I consider myself to be a fairly knowledgeable music fan, but I’ve always had an enormous amount of respect for those guys (yes, they are invariably guys) who seem to have retained specific details about every record ever recorded. If I could be an expert in one field, I would choose to be able to hold an intelligent conversation with those guys. As things are, I mostly just listen when they talk, and learn.
Oddly enough, I can vividly recall the first guy I ever met who had the entire world of popular music in his head. I don’t remember anything about him specifically, but I remember something he said. It was during my teenage years in Atlantic City. The kids who visited Atlantic City during the summer were invariably from Philadelphia, and if there is one thing that Philly kids know about, it’s soul music. Back in the ’60s when the rest of the world had moved on to the Beatles and the Stones, the Philly kids kept the torch burning for soul music, and I will always be grateful to them for the education they gave me.

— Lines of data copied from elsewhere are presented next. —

Within ML-r2SCAN+rVV10, C15H16N4O2 (No. 9) is found to have an estimated energy band gap of 2.84 eV. Mg7Hg8TcH8O8 (No. 160) was studied in ML-r2SCAN+rVV10, where its estimated energy band gap equals 0.00 eV. Within ML-r2SCAN meta-GGA, Ba5Sb2O2 (Pnma) is found to have an estimated energy band gap of 1.32 eV. Ti4Ta7Mn (No. 123) was studied in ML-r2SCAN meta-GGA, where its estimated energy band gap equals 0.00 eV.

ML-DFT (r2SCAN) gives Mg₃Ni₂Zn₂ (space group P6₃/mmc) a minimum unscreened plasma energy over polarizations of 4.54 eV.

| compound | symmetry | theory | phonon contribution to the Helmholtz free energy (T = 298 K) [meV per atom] |
|---|---|---|---|
| IrMnRhSe6 | #163 | ML-r2SCAN+U | -26 |
| SrSbP | C2 | ML-r²SCAN | -38 |
| MgO2 | #139 | ML-r²SCAN | 58 |
| ClFO2 | #19 | ML-r²SCAN | 30 |
| CaCuZn30O32 | P4/mmm | ML-r²SCAN | 26 |
| Ca2O6RuZr | #87 | ML-r²SCAN | 34 |
| CsF6Ga3O6Se2 | #186 | ML-r²SCAN | 26 |
| CaO4RbV | #19 | ML-r²SCAN | 25 |
| KNp6O24RaTl8 | #115 | ML-r²SCAN | -7 |
| GeIr | #62 | ML-r²SCAN | -30 |
| Ag4Al2Si3Te9Zn2 | #2 | ML-r2SCAN+rVV10 | -45 |
| Cs2O9P2Rh2 | #2 | ML-r²SCAN | 47 |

ML estimates (not first-principles results).

## GeO2 (10-2) surface (P21/c)
ML-r2SCAN results
E_surf: 1.3 J m⁻²

## yttrium dodecaboride on O-terminated diamond(110)
ML-r2SCAN results
specific interfacial energy: -3.2 J m⁻²

## interface between iron(110) and tungsten trioxide (010)
ML-r2SCAN+rVV10 with HSE06 band edges results
n-type barrier height: -0.1 eV

## amorphous Se-Sb-S (11 at.% Sb and 7 at.% S, balance Se)
ML-HSE06 results
remark: a learned potential made the glass
estimated E_gap (excl. tail states): 1.9 eV

## AlF3 (R-3c), interstitial Al
ML-DD-RSH-CAM results
remark: further charges may be stable
acceptor level (0/-) above E_v: 9.3 eV

## cubic potassium manganese fluoride (100)/cubic calcium sulfide (100) junction
ML-r2SCAN+rVV10 with HSE06 band edges results
valence-band edge of the film above that of the substrate: -1.3 eV

## BLi3O14V2W2 (C2)
ML-HSE06 results
estimated band gap: 4.4 eV

## amorphous Hf-doped SiO2 (15 cation % Hf)
ML-r2SCAN with HSE06's shift results
remark: a learned potential made the glass; this method failed a lab check
estimated Tauc gap: 6.5 eV

## Li2MoSe4 (Pnma), (001) surface
an ML model of the study of adsorption in HSE06 (starting from r2SCAN's structures) results
oxygen adsorption energy calculated with the HSE06 hybrid functional: 1.9 eV

## amorphous Zr-C-Fe (45 at.% C and 9 at.% Fe, balance Zr)
ML-r2SCAN results
remark: a learned potential made the glass
formation energy E_f: -0.4 eV per atom

## BeLiO4P (Cm)
ML-r2SCAN results
static dielectric constant ε_0: 5.3

## AlF12NaSn2 (P-1)
ML-r2SCAN results
r2SCAN electronic dielectric constant: 2.0

## P63/mmc Nb4AlC3(0001) on R-3c NdAlO3(10-14), fit 3
ML-r2SCAN+rVV10 results
remark: this method failed a lab check
ideal work of separation (W_sep): 2.0 J m⁻²

## orthorhombic dicobalt silicide (101) deposited on monoclinic lanthanum niobate (010)
ML-r2SCAN+rVV10 with HSE06 band edges results
remark: this method failed a lab check
n-type barrier height: 1.0 eV

## AgAlCdTe3 (Cm)
ML-r2SCAN+rVV10 results
hole effective mass: 0.5 m_0

## ScCoAu (Cmcm)
ML-r2SCAN+rVV10 results
bulk modulus B: 126 GPa

## Bi3Sn3W23 (001) surface (P4/nmm)
ML-r2SCAN+rVV10 results
E_surf: 0.2 J m⁻²

## interface of GaSb0.0625As0.9375 with Hg0.0625Zn0.9375Se0.875Te0.125 on a (001) GaAs substrate
ML-HSE06 + SOC results
remark: this method failed a lab check
conduction-band edge of the second layer above that of the first layer: 0.1 eV

## Ag18Ba3Ir4Pt8 (I-42m)
ML-r2SCAN results
plasma frequency: 2.7 eV

## Y2MgSe4 (Fd-3m), Se vacancy
ML-DD-RSH-CAM results
remark: further charges may be stable
donor level (+/0) above E_v: 2.5 eV

## monolayer ZrS3 on Rh(111)
ML-r2SCAN+rVV10 with HSE06 band edges results
remark: this method failed a lab check
n-type barrier height: 0.3 eV

## interface between lithium(110) and zinc tungstate (010)
ML-r2SCAN+rVV10 with HSE06 band edges results
n-type barrier height: 0.3 eV

## GaTi2 (Fm-3m)
ML-r2SCAN results
plasma frequency: 3.4 eV

## LaTeF (P4/nmm)
ML-r2SCAN results
electron effective mass: 0.4 m_0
YAlO3(100) (orthorhombic perovskite type) with a Bi(0001) overlayer by ML-r²SCAN+rVV10 with HSE06 band edges -> electron barrier 3.62 eV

At the ML-DFT (r2SCAN) level, the PdGa–Ge(111) interface shows an interfacial energy γ of 0.74 J/m^2.
According to ML-DFT (r2SCAN), VSi2 on GaN(10-10) has an interfacial energy γ of 2.00 J/m^2.
At the ML-DFT (r2SCAN) level, the Mo₃Ge–β-Ga₂O₃(-201) interface shows an interfacial energy γ of 1.17 J/m^2.
According to ML-DFT (r2SCAN), LuSi on Ge(111) has an interfacial energy γ of 0.27 J/m^2.
At the ML-DFT (r2SCAN) level, the Na–F-terminated diamond(111) interface shows an interfacial energy γ of -5.72 J/m^2.
According to ML-DFT (r2SCAN), the ReO₃–Cd₂SeTe(001) interface has an interfacial energy γ of -0.14 J/m^2.
At the ML-DFT (r2SCAN) level, YSe on AlGaN2(10-10) shows an interfacial energy γ of 0.19 J/m^2.
According to ML-DFT (r2SCAN), HfSi on ZnS(001) has an interfacial energy γ of 0.18 J/m^2.
At the ML-DFT (r2SCAN) level, the ScPd₃–InAlP₂(001) interface shows an interfacial energy γ of 0.21 J/m^2.
At the ML-DFT (r2SCAN) level, the TiAl₃–ZnS(110) interface shows an interfacial energy γ of 0.75 J/m^2.
According to ML-DFT (r2SCAN), the CaPb₃–GaP(110) interface has an interfacial energy γ of 0.30 J/m^2.
According to ML-DFT (r2SCAN), the TiB₂–Ga₂AsSb(001) interface has an interfacial energy γ of 2.28 J/m^2.
According to ML-DFT (r2SCAN), the MnPt₃–Ge(001) interface has an interfacial energy γ of 0.12 J/m^2.
According to ML-DFT (r2SCAN), the Rh₂Sn–InGaP₂(001) interface has an interfacial energy γ of 0.25 J/m^2.
At the ML-DFT (r2SCAN) level, the Ta₂Si–AlP(110) interface shows an interfacial energy γ of 1.50 J/m^2.
According to ML-DFT (r2SCAN), the Zr₂Ga–AlGaSb₂(110) interface has an interfacial energy γ of 0.40 J/m^2.
According to ML-DFT (r2SCAN), the WIr₃–H-terminated diamond(110) interface has an interfacial energy γ of 2.08 J/m^2.
At the ML-DFT (r2SCAN) level, the MoN–4H-SiC(000-1) interface shows an interfacial energy γ of -2.77 J/m^2.
According to ML-DFT (r2SCAN), NbAl3 on Si(001), with segregated Bi has an interfacial energy γ of 1.46 J/m^2.
At the ML-DFT (r2SCAN) level, the IrSn₂–Si(001) interface, with interfacial B shows an interfacial energy γ of 0.86 J/m^2.
According to ML-DFT (r2SCAN), the PtPb₄–Si(111) interface has an interfacial energy γ of 0.47 J/m^2.
At the ML-DFT (r2SCAN) level, the Pb–InGaP₂(110) interface shows an interfacial energy γ of 0.54 J/m^2.
According to ML-DFT (r2SCAN), the Nb₃Pt–3C-SiC(110) interface has an interfacial energy γ of 1.98 J/m^2.
At the ML-DFT (r2SCAN) level, the HfRh–Si(111) interface, with interfacial Y shows an interfacial energy γ of -0.41 J/m^2.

At the ML-r²SCAN+rVV10 with HSE06 band edges level, bismuth(0001) on top of magnesium fluoride (100) (rutile structure) shows an n-SBH of 2.29 eV.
Surrogate-model predictions for possibly hypothetical materials (not calculations).

Task: estimate the ML-HSE06 with spin–orbit coupling result for the InxAl1−xAs (x = 0.6875)/Al0.625Ga0.375As0.4375Sb0.5625 heterojunction, pseudomorphic on GaSb(001) (remark: this method failed a lab check).
Answer: hole barrier from the first layer into the second -0.27 eV

Q: What does ML-HSE06 with spin–orbit coupling give for the Si1−xGex (x = 0.96875)/Al0.8125Ga0.1875As0.8125Sb0.1875 heterojunction, pseudomorphic on GaAs(001) (remark: this method failed a lab check)?
A: The hole barrier from the first layer into the second is 0.73 eV.

Task: estimate the ML-HSE06 with spin–orbit coupling result for InP/In0.6875Al0.1875Ga0.125P on AlAs0.0625Sb0.9375(001) (remark: this method failed a lab check).
Answer: hole barrier from the first layer into the second -0.04 eV

Q: What does ML-HSE06 with spin–orbit coupling give for In0.5625Al0.1875Ga0.25As/In0.875Ga0.125As on InP(001) (remark: this method failed a lab check)?
A: The hole barrier from the first layer into the second is -0.20 eV.

Q: What does ML-HSE06 with spin–orbit coupling give for the Hg0.375Cd0.625S0.3125Te0.6875/Zn0.1875Mg0.8125Se0.125Te0.875 heterojunction, pseudomorphic on HgTe(001) (remark: this method failed a lab check)?
A: The hole barrier from the first layer into the second is 0.54 eV.

Task: estimate the ML-HSE06 with spin–orbit coupling result for the AlAs1−xSbx (x = 0.875)/InxGa1−xAs (x = 0.6875) heterojunction, pseudomorphic on InP(110) (remark: this method failed a lab check).
Answer: hole barrier from the first layer into the second 0.33 eV

Task: estimate the ML-HSE06 with spin–orbit coupling result for the GaAs1−xSbx (x = 0.8125)/AlAs heterojunction, pseudomorphic on InP(110) (remark: this method failed a lab check).
Answer: hole barrier from the first layer into the second 1.21 eV

Q: What does ML-HSE06 with spin–orbit coupling give for the Si1−xGex (x = 0.46875)/Si1−xGex (x = 0.09375) heterojunction, pseudomorphic on Si0.5Ge0.5(110) (remark: this method failed a lab check)?
A: The hole barrier from the first layer into the second is 0.22 eV.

Sc3RhO [C2/m] was studied in ML-r2SCAN, where its reflectivity for light of wavelength 633 nm equals 45.1 %. Mn2BeO3 [Cmc21] (at 300 K) was studied in ML-r2SCAN, where its anharmonic phonon linewidth as a percentage of phonon frequency (weighted by heat capacity) equals 1.62.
ML-r2SCAN+rVV10 gives Ir(001) on LiNbO3(11−20) (lithium niobate structure) (remark: this method failed a lab check) a work of separation W_sep of 1.6 J/m^2.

# Machine-learning estimates for materials that may not exist (not calculations)

Compound; Space group; Case; Method; Remark; Result
amorphous Si53Co27La20 oxide; -; -; ML-r2SCAN; a learned potential made the glass; static dielectric constant 10
RbNa2Gd(PO4)2; P-3m1; -; ML-HSE06; -; predicted band gap 6.5 eV
actinium oxyfluoride (AcOF); R-3m; Ac vacancy (v_Ac) diffusion, ion charge: 3, path: the easiest; ML-r²SCAN on a learned potential's paths; -; migration barrier 2.6 eV
BaSnP2; C2221; temperature: 300; ML-r²SCAN+rVV10; -; mean lattice thermal conductivity with one isotope of each element at 300 K by the Boltzmann equation in r2SCAN 1.1 W/(m K)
# Estimates from a network trained on simulations

Q: What does ML-r2SCAN+rVV10 with HSE06 band edges give for the CdTe(110)/SnSe(010) [Cmcm] heterojunction?
A: The VBO (CdTe relative to SnSe) is -0.82 eV.

Q: What does ML-hybrid DFT (HSE06) give for RuNb2Te4 (P-1)?
A: The predicted bandgap is 0.00 eV.

Q: What does ML-HSE06 + spin-orbit coupling give for the Al$_{0.5}$Ga$_{0.5}$As$_{0.8125}$Sb$_{0.1875}$–In$_{0.375}$Al$_{0.625}$As$_{0.875}$Sb$_{0.125}$ heterointerface, pseudomorphic on In$_{0.875}$Ga$_{0.125}$P(110) (remark: this method failed a lab check)?
A: The VBO (Al$_{0.5}$Ga$_{0.5}$As$_{0.8125}$Sb$_{0.1875}$ relative to In$_{0.375}$Al$_{0.625}$As$_{0.875}$Sb$_{0.125}$) is 0.08 eV.

Task: estimate the ML-r2SCAN+rVV10 result for the (01-12) surface of Lu3 Sb1 Te2 (R-3m, No. 166).
Answer: work function Φ 3.66 eV

Q: What does ML-r2SCAN+rVV10 with HSE06 band edges give for TeO$_2$(101) with a Ni(111) overlayer?
A: The Schottky barrier to the conduction band is 1.76 eV.

Q: What does ML-HSE06 with spin-orbit coupling where it matters, averaged at 300 K, over all directions give for Ag9 Al1 Au15 S15 Y1 (P2$_1$, No. 4)?
A: The HSE06 mean hole effective mass m$_h$* is 1.59 m_e.

Task: estimate the ML-r2SCAN with HSE06 band edges result for a N self-interstitial in lanthanum indium nitride (LaIn$_7$N$_8$) (Cm, No. 8) (remark: further charges may be stable).
Answer: (0/−) thermodynamic transition level above the valence band edge 1.38 eV

Q: What does ML-r2SCAN+rVV10 give for a film of VN(100) on Ag$_3$PS$_4$(110) (remark: this method failed a lab check)?
A: The ideal work of separation (W$_{sep}$) is 0.71 J/m^2.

# Neural-network predictions for known or invented materials

Calculations on the MgCu2/GaAs (001) interface with ML-r2SCAN with HSE06 band edges (remark: this method failed a lab check) yield an n-SBH of 0.48 eV. With ML-r2SCAN with HSE06 band edges, we obtain for TiRe on diamond(110) (remark: this method failed a lab check) an n-SBH of 4.38 eV. With ML-r2SCAN with HSE06 band edges, we obtain for the VNi2Ga/β-Ga2O3 (001) interface (remark: this method failed a lab check) an n-SBH of 0.55 eV. With ML-r2SCAN with HSE06 band edges, we obtain for Ag3Sn on ZnO(0001) (remark: this method failed a lab check) an n-SBH of -0.22 eV. Calculations on YGa on InGaP2(110) with ML-r2SCAN with HSE06 band edges (remark: this method failed a lab check) yield an n-SBH of 0.66 eV. With ML-r2SCAN with HSE06 band edges, we obtain for the TaNi2Ga/AlGaN2 (0001) interface (remark: this method failed a lab check) an n-SBH of 1.33 eV. With ML-r2SCAN with HSE06 band edges, we obtain for the YSb/AlGaN2 (10-10) interface (remark: this method failed a lab check) an n-SBH of 1.79 eV. With ML-r2SCAN with HSE06 band edges, we obtain for the YB2/In2AsP (110) interface (remark: this method failed a lab check) an n-SBH of -0.11 eV. With ML-r2SCAN with HSE06 band edges, we obtain for the Hf5Ga3/O-terminated diamond (111) interface (remark: this method failed a lab check) an n-SBH of 3.38 eV. With ML-r2SCAN with HSE06 band edges, we obtain for the LaPd5/N-terminated diamond (111) interface (remark: this method failed a lab check) an n-SBH of 0.87 eV. Calculations on NbCrN on Ge(111) with ML-r2SCAN with HSE06 band edges (remark: this method failed a lab check) yield an n-SBH of 0.54 eV. With ML-r2SCAN with HSE06 band edges, we obtain for the Ti5Te4/c-BN (001) interface (remark: this method failed a lab check) an n-SBH of 2.87 eV.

To get back to this one guy; what I remember him saying was simply “Eddie Holland – ‘Leaving Here,’ Motown 1052.” First of all, it was a record that I had never heard at the the time. Not only that, but this guy, whose name has faded in the mists of time, knew the record’s catalog number! Of course he could have been bluffing. I had no way of knowing back then. But if you look at that single pictured up there, you will see that he was not. Respect.
Eddie Holland released over a dozen singles for UA and Motown between 1958 and 1964. He even had a couple of hits. He achieved his greatest success as a recording artist with his 1961 single “Jamie,” which reached #30 on the pop chart, and #6 on the r&b chart. The hard-charging “Leaving Here”, released at the tail end of 1963, didn’t do quite as well, only making it to #76 and #27 respectively. It did, however, find a prized place in the hearts of British soul music fanatics.
If that was all there was to the story, you would have to say that Eddie Holland had, at best, a middling career in music. Fortunately for him, and for all of us, Holland didn’t achieve his greatest success as a recording artist. Instead he found enormous success as a member of the storied Motown songwriting and production team of Holland/Dozier/Holland that included his brother Brian, and Lamont Dozier. In their Motown years, from 1962-1967, the Holland/Dozier/Holland team was responsible for writing and producing some of the biggest hits in the history of popular music for artists like the Supremes, Martha and the Vandellas, Marvin Gaye, Mary Wells, the Four Tops, and the Temptations. Their impressive discography includes no less than 35 Billboard Top Ten singles.